Mobile device technology is changing -- becoming smaller, wearable, and less obtrusive. The components that drive this technology is being miniaturized all the time; many people know anecdotes about the modern mobile phone being more powerful than a room-filling supercomputer of yesteryear. But the technology in mobile devices is progressing in other ways, and one area of intense innovation is in the display. Flexible OLED displays are one area of recent development, and they may point the way towards the future of mobile devices.
What are Flexible OLEDs?
Flexible OLEDs, also called FOLEDs, build on the principle of an organic light emitting diode (OLED) mounted on a typically plastic flexible substrate. OLEDs differ from the more common LCD by using organic compounds that emit light directly when an electrical current is passed over them. LCDs use an array of crystals that can be re-arranged by a current, but then must be illuminated via a backlight to produce an image. OLEDs hold a number of advantages due to the lack of a backlight: the potential for flexibility on a plastic substrate; deeper color range, particularly in non-lit blacks; and lower power consumption.
OLEDs will Grow in Popularity
Even before FOLEDs become mainstream, OLED displays are already gaining popularity for their numerous benefits. A number of commercial products are beginning to incorporate OLED tech, particularly televisions. A number of TV makers are producing large, high resolution displays, some of which even make use of the potential for flexibility by offering a curved screen. The main concerns around this first generation of OLED products stem from production cost, and durability; both are valid concerns, but areas where OLEDs are likely to improve.
Flexible OLEDs on the Market
In addition to a number of curved TV models, particularly from Korean manufacturers LG andSamsung, a number of smartphone makers have started with FOLEDs. All of the current phone designs to use FOLEDs are in the pilot stage, with Samsung appearing to currently be the most aggressive at showing off its tech. Samsung’s FOLED, called a YOUM display, has been demonstrated in a functional model that houses the rigid components of the display on one end of the device, and the flexible display on the other. The display has been shown with moving images while being bent and warped in the hands of the demonstrator. Sony has apparently shown a flexible display that is rollable, but very few details of this device have been released.
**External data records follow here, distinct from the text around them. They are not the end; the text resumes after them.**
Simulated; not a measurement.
{"formula": "Ti3Fe4Ge4", "space_group": "Immm", "property": "electric field gradients and quadrupole couplings", "method": {"name": "r²SCAN", "program": "dft", "known_error": "In our tests on 74 crystals, none a known magnet or with a U, 83 quadrupole couplings lay typically 10% from the measured ones, but small ones can be far off, and in four salts with nearly degenerate d orbitals Fe's Mössbauer splittings were mostly 1.6 to 3 times too large."}, "notes": ["The gradients are for atoms at rest. Vzz is the tensor's principal value of largest size. A coupling is the size of eQVzz/h, for the isotope's tabulated quadrupole moment Q (Stone, IAEA, INDC(NDS)-0833, 2021). A site's number counts its element's sites in the structure's order.", "The gradients are those of the magnetic state, whose order, uneven filling of the orbitals or slight distortion can give a site a gradient or an asymmetry that the structure's symmetry forbids. Where it makes a site's atoms differ, the largest is given. An NQR line leaves out the hyperfine field of that order, which would split it.", "The remaining notes are on the crystal's structure and ground state.", "r²SCAN puts the magnetic metals Cr, Fe and Co too low in energy beside many of their compounds, so one that has been made can seem unstable, most of all where that element is among its competing phases.", "r²SCAN can give a metal moments that are too large, or that the real one lacks, and can choose the wrong order."], "caution": "Some of these results are doubtful; see the notes after them.", "values": {"sites": {"Ti1": {"Vzz_1e21_V_per_m2": 2.3, "asymmetry": 0.01, "Vzz_axis": "along b", "isotope": "49Ti", "quadrupole_coupling_size_MHz": 13.7, "highest_NQR_line_MHz": 2.95}, "Ti2": {"Vzz_1e21_V_per_m2": -1.4, "asymmetry": 0.56, "Vzz_axis": "along c", "isotope": "49Ti", "quadrupole_coupling_size_MHz": 8.34, "highest_NQR_line_MHz": 1.73}, "Fe": {"Vzz_1e21_V_per_m2": -2.37, "asymmetry": 0.21}, "Ge1": {"Vzz_1e21_V_per_m2": -9.94, "asymmetry": 0.9, "isotope": "73Ge", "quadrupole_coupling_size_MHz": 47.1, "highest_NQR_line_MHz": 7.32}, "Ge2": {"Vzz_1e21_V_per_m2": 3.37, "asymmetry": 0.84, "isotope": "73Ge", "quadrupole_coupling_size_MHz": 16.0, "highest_NQR_line_MHz": 2.51}}}, "structure": {"cell": {"a": 3.537, "b": 6.959, "c": 12.862}, "sites": [["Ti", "2a", 0, 0, 0], ["Ti", "4j", 0.5, 0, 0.3802], ["Fe", "8l", 0, 0.2921, 0.3243], ["Ge", "4h", 0, 0.1954, 0.5], ["Ge", "4i", 0, 0, 0.2196]], "relaxed_in": "r²SCAN", "starting_structure": "a calculated one from the Alexandria database"}, "ground_state": {"method": "r²SCAN", "program": "dft", "energy_above_hull_meV_per_atom": 101, "magnetic_order": "antiferromagnetic"}, "notes_on_the_results": {"notes": ["At Fe, Ge1 and Ge2, a coarser mesh of k-points may change the gradient by up to a quarter, or by 0.04 × 10²¹ V/m² where it is small.", "Where the asymmetry is near 1, Vzz's sign and axis say little."]}, "run_times": {"this_property": ["r²SCAN single point with electric field gradients, 2 runs (11 atoms, spin-polarised): 47 s (648 k-points) and 2.8 min (1,280 k-points) on 16 vCPUs."]}}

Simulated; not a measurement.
{"formula": "NiPS3", "space_group": "C2/m", "property": "the gap and the moments in a hybrid functional", "method": {"name": "a hybrid functional, starting from the crystal as relaxed in r²SCAN+rVV10", "program": "dft", "settings": {"hybrid": "PBE0"}, "run_in": "PBE0", "as_run": ["The DFT code calculated the crystal as relaxed in r²SCAN+rVV10, with no atom moved and in its magnetic order, in PBE0, which has 25% exact exchange at every range, with the rest of exchange and correlation from PBE."], "in_general": "Bands and any moments are made self-consistent in the hybrid from the ground state's magnetic order, with atoms held and without spin–orbit coupling. The less a crystal screens, the more exact exchange it needs. In our tests against 125 nonmagnetic solids' measured gaps, HSE06 was mostly nearer where PBE0 gave under 5 eV, which averaged 0.5 too wide. PBE0 was nearer above. Beyond 6.5 eV both fell short. The DFT code gives the levels and the moments, and our own scripts find the band edges among them."}, "notes": ["The DFT code calculated the crystal as relaxed in r²SCAN+rVV10, with no atom moved and in its magnetic order, in PBE0, which has 25% exact exchange at every range, with the rest of exchange and correlation from PBE."], "structure": {"cell": {"a": 5.806, "b": 10.053, "c": 6.628, "beta": 106.88}, "sites": [["Ni", "4g", 0, 0.1666, 0], ["P", "4i", 0.4424, 0, 0.8295], ["S", "4i", 0.2384, 0, 0.241], ["S", "8j", 0.2516, 0.3287, 0.2403]], "relaxed_in": "r²SCAN+rVV10", "starting_structure": "a calculated one from the Materials Project"}, "values": {"band_gap_by_PBE0_in_eV": 3.68}, "notes_on_the_results": {"notes": ["Band gap (PBE0): 3.68 eV, indirect. The least direct gap is 3.74 eV. That is in the zone of the magnetic cell, which is twice as large as the crystal's primitive cell and folds its bands. r²SCAN+rVV10's own gap is 1.54 eV, and its least direct gap is 1.64 eV.", "Moments in PBE0: Ni 1.54 (1.39 before) μB, with a net moment of 0.00 μB per formula unit."]}, "run_times": {"this_calculation": ["PBE0 single point with band energies (20 atoms, 18 k-points, bands at 12 k-points, spin-polarised): 63 s on 16 vCPUs (Intel Xeon)."]}}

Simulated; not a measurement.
{"formula": "LaTaN3", "space_group": "Cm", "property": "refractive index and optical absorption", "method": {"name": "r²SCAN by independent particles, moved to HSE06's gap, without excitons, local fields, phonons or spin–orbit coupling", "program": "dft", "known_error": "In our tests on 54 crystals with direct gaps over 1.2 eV, it missed the refractive index measured below the gap by 3% on average, while Abbe numbers were about a quarter too high, and absorption near the edge was often only half the measured."}, "notes": ["r²SCAN misplaces the f levels of La, so the transitions from or to them are unreliable.", "The onsets share the error of HSE06's gap. In our tests on 150 semiconductors to which it gave 1 to 4 eV, HSE06 missed the measured gap by 0.3 eV on average, and was up to about 1 eV too narrow in ionic ones.", "The remaining notes are on the crystal's structure and ground state.", "The gap in r²SCAN is typically 20 to 30% too narrow, by our tests."], "structure": {"cell": {"a": 12.033, "b": 4.097, "c": 6.015, "beta": 113.26}, "sites": [["La", "2a", 0, 0, 0], ["La", "2a", 0.216, 0, 0.6355], ["Ta", "2a", 0.4575, 0, 0.4362], ["Ta", "2a", 0.749, 0, 0.1481], ["N", "2a", 0.2565, 0, 0.2246], ["N", "2a", 0.4321, 0, 0.7579], ["N", "2a", 0.5611, 0, 0.8002], ["N", "2a", 0.5904, 0, 0.3187], ["N", "2a", 0.7835, 0, 0.8726], ["N", "2a", 0.9282, 0, 0.3757]], "relaxed_in": "r²SCAN", "starting_structure": "a calculated one from the Alexandria database"}, "values": {"refractive_index_at_long_wavelengths": 2.89, "electronic_permittivity": 8.36, "refractive_index_at_589_nm": 3.2, "refractive_index_at_589_nm_by_polarisation": {"at 9° from c": 3.13, "along b": 3.21, "nearly perpendicular to the bc plane": 3.24}, "birefringence_at_long_wavelengths": 0.099, "birefringence_at_589_nm": 0.112, "abbe_number": null, "onset_of_direct_absorption_at_1_per_μm_eV": 2.43, "onset_above_band_gap_eV": 0.09, "onset_of_direct_absorption_at_10_per_μm_eV": 2.74, "direct_absorption_at_589_nm_per_μm": 0, "efficiency_of_an_ideal_solar_cell_0.5_μm_thick_by_direct_absorption_percent": 13.2}, "ground_state": {"method": "r²SCAN", "program": "dft", "energy_above_hull_meV_per_atom": 62, "magnetic_order": "none"}, "notes_on_the_results": {"notes": ["Every transition is moved up by 0.56 eV, which makes the least direct gap 2.39 eV, as in HSE06. The band gap in HSE06 is 2.35 eV, and without phonons nothing is absorbed between the two.", "The transition across r²SCAN's least direct gap, at Γ, is weak: its Kane energy 2|p|²/m is 0.65 eV, as a mean over polarisations. The first transition at that point whose mean Kane energy is 1 eV or more lies 0.37 eV higher.", "Some polarisation reaches 1 per μm at 2.39 eV, and at 2.60 eV all of them do, a spread of 0.21 eV. The first polarisation lies at 12° from c and the last at 5° from a, 83° apart.", "Up to 9 eV, the mean ε₂, smoothed by 0.1 eV, has peaks of 5.5 at 3.0 eV, 8.2 at 3.9 eV and 8.9 at 5.0 eV.", "The mean index rises by 0.4372 from 656 to 486 nm, for an Abbe number of 5.0, which doesn't count, since the crystal absorbs at or near those wavelengths.", "Sunlight (AM1.5G) offers 8.2 mA/cm² above the band gap of 2.35 eV, of which a film 500 nm thick on a mirror, with no reflection at its front, absorbs 7.0. With only the radiative loss of a perfect absorber with that gap, a film's efficiency would be 13.2%."]}, "run_times": {"this_property": ["HSE06 single point with band energies (10 atoms, 72 k-points, bands at 4 k-points): 26 s on 16 vCPUs (AMD EPYC).", "r²SCAN single point with independent-particle optics, 2 runs (10 atoms, 120 k-points): 26 s (1 k-point for the optics, 49 empty bands) and 3.6 min (65 empty bands, k·p interpolation between the k-points) on 4 vCPUs (AMD EPYC).", "Together these used 23 vCPU-minutes."]}}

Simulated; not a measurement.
{"formula": "HfAu3", "space_group": "I4/mmm", "property": "Bader charges", "method": {"name": "r²SCAN, with Bader's analysis of the density", "program": "our DFT code", "known_error": "In our tests on over 100 crystals, our DFT code's and VASP's mean charges of an element differed by 0.01 e in the median, and by about 0.3 e at most, in perchlorates, where our DFT code's match a calculation with all the electrons."}, "notes": ["Sites are numbered by element in the order of the structure's list, and are given only where an element's atoms differ by 0.05 e or more.", "A Bader charge is not an oxidation state: in a salt it's usually smaller, and in an alloy it also counts how the atoms share the space.", "Our own script averages the atoms' charges, and gives any maximum of the density on a bond between two like atoms of a non-metal or metalloid to those atoms.", "Electrons between the atoms, as in an electride, count as an atom's unless the density has a maximum there.", "The values leave out spin–orbit coupling."], "structure": {"cell": {"a": 4.323, "c": 7.722}, "sites": [["Hf", "2a", 0, 0, 0], ["Au", "2b", 0, 0, 0.5], ["Au", "4d", 0, 0.5, 0.25]], "relaxed_in": "r²SCAN", "starting_structure": "a calculated one from the Alexandria database"}, "values": {"mean_charges_e": {"Hf": 1.94, "Au": -0.65}, "charges_of_unlike_sites_e": {"Au1": -0.52, "Au2": -0.71}, "mean_basin_volumes_Å3": {"Hf": 12.9, "Au": 19.8}}, "ground_state": {"method": "r²SCAN", "program": "our DFT code", "energy_above_hull_meV_per_atom": 57, "magnetic_order": "none"}, "notes_on_the_results": {"notes": ["The remaining notes are on the crystal's structure and ground state.", "The crystal lies 57 meV per atom above another structure of this formula, one from the Materials Project in space group Pmmn."]}, "run_times": {"this_property": ["Our DFT code, r²SCAN single point with Bader charges (4 atoms, 15×15×15 k-mesh): 17 s on 4 vCPUs (AMD EPYC)."]}}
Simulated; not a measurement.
{"formula": "AuOCl", "space_group": "R-3", "property": "refractive index and optical absorption", "method": {"name": "r²SCAN by independent particles, moved to HSE06's gap, without excitons, local fields, phonons or spin–orbit coupling", "program": "dft", "known_error": "In our tests on 54 crystals with direct gaps over 1.2 eV, it missed the refractive index measured below the gap by 3% on average, while Abbe numbers were about a quarter too high, and absorption near the edge was often only half the measured."}, "notes": ["If p, d or f levels of Au form a band edge, spin–orbit coupling mixes them, which can brighten a weak or forbidden transition, though not one that parity forbids.", "The onsets share the error of HSE06's gap. In our tests on 150 semiconductors to which it gave 1 to 4 eV, HSE06 missed the measured gap by 0.3 eV on average, and was up to about 1 eV too narrow in ionic ones.", "Coordinates of k are in the reciprocal axes of the conventional cell.", "The remaining notes are on the crystal's structure and ground state.", "In our tests on compounds of Rh, Ir, Pd, Pt or Au with oxygen or a halogen, the gap in r²SCAN was typically 30 to 50% narrower than HSE06's, which may itself be too wide."], "values": {"refractive_index_at_long_wavelengths": 2.34, "electronic_permittivity": 5.49, "refractive_index_at_589_nm": 2.56, "refractive_index_at_589_nm_by_polarisation": {"across c": 2.47, "along c": 2.73}, "birefringence_at_long_wavelengths": 0.204, "birefringence_at_589_nm": 0.267, "abbe_number": null, "onset_of_direct_absorption_at_1_per_μm_eV": 2.5, "onset_above_band_gap_eV": 0.13, "onset_of_direct_absorption_at_10_per_μm_eV": 2.93, "direct_absorption_at_589_nm_per_μm": 0, "efficiency_of_an_ideal_solar_cell_0.5_μm_thick_by_direct_absorption_percent": 11.7}, "structure": {"cell": {"a": 13.684, "c": 6.468}, "sites": [["Au", "18f", 0.0588, 0.4698, 0.1733], ["O", "18f", 0.0118, 0.5857, 0.1165], ["Cl", "18f", 0.0681, 0.1822, 0.8009]], "relaxed_in": "r²SCAN", "starting_structure": "a measured one from the Crystallography Open Database"}, "ground_state": {"method": "r²SCAN", "program": "dft", "energy_above_hull_meV_per_atom": 0, "magnetic_order": "none"}, "notes_on_the_results": {"notes": ["Every transition is moved up by 1.05 eV, which makes the least direct gap 2.49 eV, as in HSE06. The band gap in HSE06 is 2.37 eV, and without phonons nothing is absorbed between the two.", "The transition across r²SCAN's least direct gap, at a point near k = (0.04, 0.94, 0.06), is weak: its Kane energy 2|p|²/m is 0.04 eV, as a mean over polarisations (0.06 across c and 0.01 along c). That is summed over the 2 transitions within about 0.03 eV of the lowest. The first transition at that point whose mean Kane energy is 1 eV or more lies 2.50 eV higher.", "The polarisations' onsets lie close together: their spread, from where one reaches 1 per μm to where all do, is 0.01 eV.", "Up to 9 eV, the mean ε₂, smoothed, has a peak of 5.6 at 4.1 eV.", "The mean index rises by 0.3168 from 656 to 486 nm, for an Abbe number of 4.9, which doesn't count, since the crystal absorbs at or near those wavelengths.", "Sunlight (AM1.5G) offers 8.0 mA/cm² above the band gap of 2.37 eV, of which a film 500 nm thick on a mirror, with no reflection at its front, absorbs 6.2 by direct transitions. With only the radiative loss of a perfect absorber with that gap, a film's efficiency would be 11.7%."]}, "run_times": {"this_property": ["HSE06 single point with band energies (18 atoms, 54 k-points, bands at 5 k-points): 48 s on 16 vCPUs (AMD EPYC).", "r²SCAN single point with independent-particle optics, 2 runs (18 atoms, 54 k-points): 25 s (1 k-point for the optics, 26 empty bands) and 19 min (68 empty bands) on 4 vCPUs (AMD EPYC).", "Together these used 89 vCPU-minutes."]}}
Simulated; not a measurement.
{"formula": "NiV2Se4S2", "space_group": "C2/m", "property": "magnetic ground state among collinear orders", "method": {"name": "r²SCAN+rVV10", "program": "dft", "known_error": "On metals of V to Ni other than oxides and halides in our tests, it told rightly whether a magnet has a net moment or is an antiferromagnet in 82 of 96, made strong magnets' net moments 14% too large on average, and gave moments to 13 of 22 that have no magnetic order. Its competing phases and elements may have used any of our builds. Put on one zero, their energies agreed within 0.13 meV per atom in nine of ten, but about one magnetic run in fifty ended in another state."}, "values": {"magnetic_order": "none", "kind_of_order_is_decided_in_this_method": true, "net_moment_μB_per_formula_unit": 0.0}, "structure": {"cell": {"a": 12.173, "b": 3.167, "c": 9.742, "beta": 116.1}, "sites": [["Ni", "2a", 0, 0, 0], ["V", "4i", 0.3302, 0, 0.7183], ["Se", "4i", -0.0016, 0, 0.2358], ["Se", "4i", 0.3351, 0, 0.4525], ["S", "4i", 0.1978, 0, 0.1218]], "relaxed_in": "r²SCAN+rVV10", "starting_structure": "a calculated one from the Open Quantum Materials Database"}, "ground_state": {"method": "r²SCAN+rVV10", "program": "dft", "energy_above_hull_meV_per_atom": 96}, "notes_on_the_results": {"notes": ["Weak moments appear on a coarse mesh of k-points, but not on the finest."]}}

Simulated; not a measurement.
{"formula": "Y12Ni6Zn", "space_group": "Im-3", "property": "a calculation that gave no result", "of": {"calculation": "magnetocrystalline anisotropy", "settings": {"functional": "r2SCAN", "self-consistent": false}}, "method": {"name": "magnetocrystalline anisotropy, for the crystal as relaxed in r²SCAN", "program": "dft"}, "caution": "The crystal's structure or ground state is in some doubt; see the notes after the results.", "structure": {"cell": {"a": 9.677}, "sites": [["Y", "24g", 0, 0.1872, 0.3015], ["Ni", "12e", 0.1213, 0, 0.5], ["Zn", "2a", 0, 0, 0]], "relaxed_in": "r²SCAN", "starting_structure": "a calculated one from the Alexandria database"}, "ground_state": {"method": "r²SCAN", "program": "dft", "energy_above_hull_meV_per_atom": 16, "magnetic_order": "ferromagnetic", "kind_of_order_is_decided_in_this_method": false}, "notes_on_the_results": {"notes": ["No orbital moments are given, since the spins' response to spin–orbit coupling could not be solved. By its cubic symmetry the crystal has no anisotropy of second order.", "The remaining notes are on the crystal's structure and ground state.", "The magnetic order is undecided, since the lowest states are too close to rank with confidence. DFT often gives a metal weak moments that the real one lacks, so this one's may not be real."]}, "run_times": {"this_calculation": ["r²SCAN single point with force-theorem magnetic anisotropy, stopped by an error (19 atoms, 5×5×5 k-mesh, spin-polarised): 50 s on 16 vCPUs (AMD EPYC)."]}}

Current Applications are Limited
Flexible OLEDs are hampered by a number of issues that limit their current usefulness. While the displays can be made flexible, the components that drive the display are not, so the notion of an entirely flexible device is not yet a reality. Also, the current flexible displays that have been extensively shown have a rather wide bending radius -- they aren’t that flexible. The idea of a display being folded or rolled into a compact space has not been shown. So, given the current state of FOLEDs, it’s not clear that a semi-bendable smartphone really holds that much benefit over the current slab model. Even the current curved FOLED TVs on the market offer a design that has at best a subjective benefit. The current generation of FOLEDs offer only a subtle flexibility, and its unclear how useful this is until it improves.
Flexible OLEDs: A First Step
Rather than see the current state of FOLEDs as offering groundbreaking opportunity, it’s more accurate to say that FOLEDs provide a view of a first step towards the future of devices. Certainly in the shorter term, FOLEDs could have major applications in wearable technology, for example in a bracelet-type smartwatch device. Over the longer term, with advances in creating flexible or miniature components, the notion of a truly foldable device, like a fold out, table-sized digital map that can fit in a pocket may someday become a reality. It’s still far off, but FOLED technology seems to be a significant first step in that direction. As such, it is certainly an area of tech innovation worth paying attention to.